To address the problems of unclear main control factors, incomplete acquisition of precursory feature information and poor model prediction effects are needed in the prediction of damage and failure of coal–rock combinations. Based on the multi-index characteristic data of acoustic emission (AE) during the uniaxial compression process of gas-bearing coal–rock combinations, the time–frequency characteristics of AE signals in the whole process of damage and failure are analyzed, and a prediction model of the deep residual attention denoising network (DRADN) is proposed. The dominant factors influencing the damage of coal–rock assemblages are identified using the ReliefF algorithm. A Conv-Sparse attention module (CSAM) is designed to extract the temporal feature information of the main controlling factors in the process of damage and failure, and a soft threshold is introduced to optimize the time–frequency features for eliminating noise information. A time–frequency feature transfer module (TFFTM) is established to learn the spatial structure of features. The nonlinear relationship between the mapping feature information and the risk type of the multilayer perceptron network is used to predict the risk level of damage and failure of the gas-bearing coal–rock combination.

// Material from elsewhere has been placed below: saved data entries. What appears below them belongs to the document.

DFT results

Task: estimate the PET-MAD-S 1.6 (machine-learned potential) result for rhombohedral magnesium hafnium fluoride (MgHfF6) (R-3) (remark: without LO-TO splitting).
Answer: maximum zone-center phonon frequency (no LO-TO splitting) 649 cm⁻¹

Q: What does rev-vdW-DF2 give for cubic Au-In compound Au3In (Pm-3m)?
A: The volume is 18.5 Å3/atom.
In the lab, Au3In (Pmmn) shows a volume of 17.98 Å³/atom (diffraction).

Task: estimate the GGA-PBEsol result for tetragonal Mg-Sc-Rh compound MgScRh (I4mm) (remark: doubtful).
Answer: DOS within ~0.2 eV of E_F 0.303 states/eV per atom, Fermi velocity averaged over the Fermi surface 2.596 10⁵ m/s, intraband plasma frequency ω_p (E ∥ c) 2.306 eV and (ρλ)_c 35.01 10⁻¹⁶ Ω m²

Task: estimate the GAM result for NaInH4 (Cmcm) (remark: doubtful: it relaxed to a cell whose proportions differ from the given one's by over 8%).
Answer: ΔE_f 0.10 eV/atom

Calculated properties

Calculations on Rh deposition on an Rh(211) substrate by thermal ALD with sequential exposures to Rh(C5H7O2)(CO)2 and O2 (doses: 10 Pa for 2 s then 100 Pa for 10 s, with 5 s purges, acac: acetylacetonate) with a mean-field microkinetic model on optB88-vdW//rev-vdW-DF2 (worse than guessing on published processes) (remark: this model missed its lab check; every site acts as a step edge in the model; the precursor already loosens a ligand as it lands; the model has no sink for the precursor's carbon, so any that stays limits growth; saturation is unsure, as dense layers rebuild the surface; self-limited growth) yield a net Rh growth per cycle at 200 °C of 5.2 atoms/nm², a net Rh growth per cycle at 300 °C of 5.3 atoms/nm² and a net Rh growth per cycle at 400 °C of 5.5 atoms/nm².
Calculations on RhSi thermal ALD with sequential RhH(PF3)4 and SiH3Cl pulses on Si-terminated RhSi(011) (MnP-type cell with b < a < c) (doses: 10 Pa for 2 s then 100 Pa for 10 s, with 5 s purges) with a mean-field microkinetic model on rev-vdW-DF2 (worse than guessing on published processes) (remark: this model missed its lab check; growth from the precursor alone may be false; no growth of RhSi; that may be false, as this functional puts deposition too far uphill; not yet steady) yield a net Rh growth per cycle at 400 °C of 0.095 atoms/nm² and a net Si growth per cycle at 400 °C of 0.13 atoms/nm².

Experimental results demonstrate that the constructed damage and failure indices effectively guide the stage division of uniaxial compression. Comparative evaluation reveals that the DRADN achieves accuracy, precision, and recall rates of 98.63%, 98.73%, and 98.63%, respectively. The generalizability and stability of the DRADN under the experimental data of different high-ratio combinations, as well as its better noise resistance in noisy environments, are verified via cross-domain experiments and simulated noise experiments. This study expands the application of AE technology in the prediction of coal–rock risk levels and provides a technical reference for the prevention and control of gas-bearing coal–rock dynamic disasters.